[What needs to be done] Only one stretch of the data below should be repeated: the lines from the line containing "Calculations on Mg<sub>4</sub>SSe<sub>3</sub>" through the line containing "With PBE, we obtain for Ba2ZrTiO6", inclusive, exactly as they are.

(Items from a dataset)
· · ·
Calculations on SiGe (P3m1) with MACE-MPA-0 (machine-learned potential) yield an average volume per atom of 22 Å³/atom.
With r2SCAN+rVV10, we obtain for rubidium iron bromide (RbFeBr<sub>4</sub>) (P4/mmm, no. 123) a net magnetization of 0.0 μB per atom.
With r2SCAN, we obtain for ZnGeN<sub>2</sub> (zinc germanium nitride) (Ima2, no. 46) (at 5 GPa) a lattice parameter a of 5.480 Å, a b-axis lattice constant of 7.083 Å, a unit-cell parameter c of 5.214 Å, a calculated density of 5.449 g cm⁻³, an average nearest-neighbor distance ⟨d<sub>NN</sub>⟩ of 1.840 Å and a shortest Zn–neighbor distance in the first coordination shell of 1.915 Å.
With r2SCAN, we obtain for 2H-cuprous aluminate (-2.4% biaxial strain in the (0001) plane) (remark: without LO-TO splitting) a highest phonon wavenumber at q = 0 (without LO–TO splitting) of 894 cm⁻¹. In experiments on unstrained CuAlO2 (delafossite, R-3m), the highest zone-centre phonon is 767 cm⁻¹ (powder, Raman spectroscopy).
Calculations on ZrN (zirconium mononitride) (Fm-3m, no. 225) (on the lattice of TiN) with PBE yield an electronic DOS in a window of about ±0.2 eV centered on the Fermi energy of 0.264 states/eV per atom and an average electron speed at the Fermi level of 12.01 10⁵ m/s.
Calculations on barium tantalum iridium oxide (Ba<sub>2</sub>TaIrO<sub>6</sub>) (P4/mmm, no. 123) (+3% biaxial strain in the (001) plane) with PBEsol yield an average volume per atom of 14 Å³/atom.
Calculations on PbFCl-type bismuth oxide bromide (+1.6% biaxial strain in the (001) plane) with PBE+D3(BJ) yield a hole effective mass (harmonic mean over directions) of 1.186 m_0, a strain energy of 4.280 meV per atom and a mean biaxial stress (tension positive) of 2.042 GPa.
Calculations on fluorite cadmium(II) fluoride with PBEsol+U yield a theoretical direct gap E<sub>g</sub>,dir of 3.293 eV. Experimentally, it has a smallest direct gap of 8.7 eV.
With PBE, we obtain for B2 RuGa (Pm-3m) an average volume per atom of 14 Å³/atom. When it is measured, the volume is 13.64 Å³/atom (diffraction).
With GW (G0W0@PBE), we obtain for elpasolite Rb<sub>2</sub>NaYF<sub>6</sub> (Fm-3m, no. 225) a theoretical band gap of 10.0 eV.
Calculations on In<sub>3</sub>Al<sub>3</sub>N<sub>5</sub>P (P3m1, no. 156) (+0.8% biaxial strain in the (0001) plane) with LDA yield an electronic DOS in a window of about ±0.4 eV centered on the Fermi energy of 0.105 states/eV per atom.
Calculations on SnGe<sub>3</sub>Te<sub>4</sub> (Pm, no. 6) with PBE (remark: doubtful: it includes the strain energy of another functional's geometry) yield a ΔH<sub>f</sub> of -0.1 eV/atom.
Calculations on niobium molybdenum nitride (NbMoN<sub>2</sub>) (P-3m1, no. 164) with PET-MAD-S 1.6 (machine-learned potential) yield a single-crystal elastic constant C44 of 263.8 GPa, a Poisson's ratio ν<sub>H</sub> in the Hill approximation of 0.234, an isotropic aggregate V<sub>P</sub> of 8.037 km s⁻¹, a polycrystalline shear wave velocity of 4.735 km s⁻¹ and a Debye temperature (elastic) of 715.2 K.
Calculations on CdZn3S3Se (Cm) (+1.6% biaxial strain in the (001) plane) with PET-MAD-S 1.6 (machine-learned potential) yield an average volume per atom of 22 Å³/atom.
With PBEsol, we obtain for the Ta-Cu compound TaCu (Pm-3m, no. 221) (remark: doubtful: it includes the strain energy of another functional's geometry) a total energy with respect to the P63/mmc structure of -408.7 meV per atom.
With PBEsol, we obtain for In2TaVO8 (Amm2) (+2.4% uniaxial strain along [010]) an average volume per atom of 14 Å³/atom.
With PBEsol, we obtain for Sn<sub>3</sub>GeSi<sub>3</sub> (Cm, no. 8) (+0.75% shear strain between [001] and [010]) a theoretical band gap of 0.0 eV.
Calculations on scandium indium nitride (Sc<sub>5</sub>In<sub>2</sub>N<sub>7</sub>) (I4/mmm, no. 139) (+1% biaxial strain in the (110) plane) with PBE yield a lattice parameter a of 3.234 Å, a unit-cell parameter c of 32.56 Å, a calculated density of 5.389 g cm⁻³, an average nearest-neighbor distance ⟨d<sub>NN</sub>⟩ of 2.256 Å, a shortest In–neighbor distance in the first coordination shell of 2.268 Å and a maximum first-shell In–neighbour separation r<sub>max</sub> of 2.402 Å.
Calculations on the Mn-Co-Ni compound MnCo<sub>2</sub>Ni (Pmma, no. 51) (+2% uniaxial strain along [010]) with PET-OMat-S (machine-learned potential) yield an average volume per atom of 11 Å³/atom.
Calculations on LaPb2TaO6 (Pmm2) with RPBE (remark: doubtful) yield a hole effective mass (harmonic mean over directions) of 0.982 m_0.
With PBE, we obtain for KI (potassium iodide) (Fm-3m, no. 225) a Poisson's ratio ν<sub>H</sub> in the Hill approximation of 0.263, an isotropic aggregate V<sub>P</sub> of 2.519 km s⁻¹, a polycrystalline shear wave velocity of 1.429 km s⁻¹ and a Debye temperature (elastic) of 131.7 K. Experiment gives it a Poisson's ratio of 0.29 (polycrystal, 298 K), a longitudinal speed of sound of 2.623 km/s, a transverse speed of sound of 1.382 km/s (rock salt, single crystal, 295 K, Hill average of single-crystal constants, ultrasonic pulse) and a Debye temperature of 131 K (NaCl structure, 298 K, from elastic constants).
Calculations on the K-Ni-Sn compound K<sub>2</sub>Ni<sub>5</sub>Sn<sub>3</sub> (I4/mmm, no. 139) with PBE yield a maximum site-projected spin moment of 0.000 μ_B.
Calculations on ReMo2WSe8 (Pmm2, No. 25) (+2% equibiaxial strain in (010)) with PBE+D3(BJ) yield an average volume per atom of 20 Å³/atom.
Calculations on Mg<sub>4</sub>SSe<sub>3</sub> (Pm, no. 6) (-2.4% uniaxial strain along [001]) with HSE06@PBE yield a theoretical band gap of 3.7 eV.
Calculations on the Nb-Mg compound NbMg (Pm-3m, no. 221) with PBEsol yield an average volume per atom of 18 Å³/atom.
Calculations on L10 NiFe (P4/mmm, no. 123) (+0.5% biaxial strain in the (001) plane) with PBE yield a strain perpendicular to the (001) plane of -0.498 %.
Calculations on V3Al2N (P4132) (+3% biaxial strain in the (001) plane) with revPBE yield an electronic DOS in a window of about ±0.4 eV centered on the Fermi energy of 0.652 states/eV per atom.
With PBEsol, we obtain for Li2ZrTeO6 (R3) a ΔH<sub>f</sub> of -2.1 eV/atom.
With PBE, we obtain for Ba2ZrTiO6 (P4/mmm) (-1% biaxial strain in the (110) plane) an average volume per atom of 14 Å³/atom.
Calculations on Y<sub>2</sub>Bi<sub>2</sub>PCl (P3m1, no. 156) with r2SCAN+rVV10 yield an electronic DOS in a window of about ±0.4 eV centered on the Fermi energy of 0.627 states/eV per atom.
Calculations on potassium gadolinium chromium oxide (KGdCr<sub>2</sub>O<sub>6</sub>) (P4/mmm, no. 123) with PBE yield an average volume per atom of 11 Å³/atom.
With rev-vdW-DF2, we obtain for 2H-WSSe (P63mc) (+1% biaxial strain in the (0001) plane) a strain energy of 2.882 meV per atom and a mean biaxial stress (tension positive) of 2.479 GPa.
· · ·
[Answer space]
Calculations on Mg<sub>4</sub>SSe<sub>3</sub> (Pm, no. 6) (-2.4% uniaxial strain along [001]) with HSE06@PBE yield a theoretical band gap of 3.7 eV.
Calculations on the Nb-Mg compound NbMg (Pm-3m, no. 221) with PBEsol yield an average volume per atom of 18 Å³/atom.
Calculations on L10 NiFe (P4/mmm, no. 123) (+0.5% biaxial strain in the (001) plane) with PBE yield a strain perpendicular to the (001) plane of -0.498 %.
Calculations on V3Al2N (P4132) (+3% biaxial strain in the (001) plane) with revPBE yield an electronic DOS in a window of about ±0.4 eV centered on the Fermi energy of 0.652 states/eV per atom.
With PBEsol, we obtain for Li2ZrTeO6 (R3) a ΔH<sub>f</sub> of -2.1 eV/atom.
With PBE, we obtain for Ba2ZrTiO6 (P4/mmm) (-1% biaxial strain in the (110) plane) an average volume per atom of 14 Å³/atom.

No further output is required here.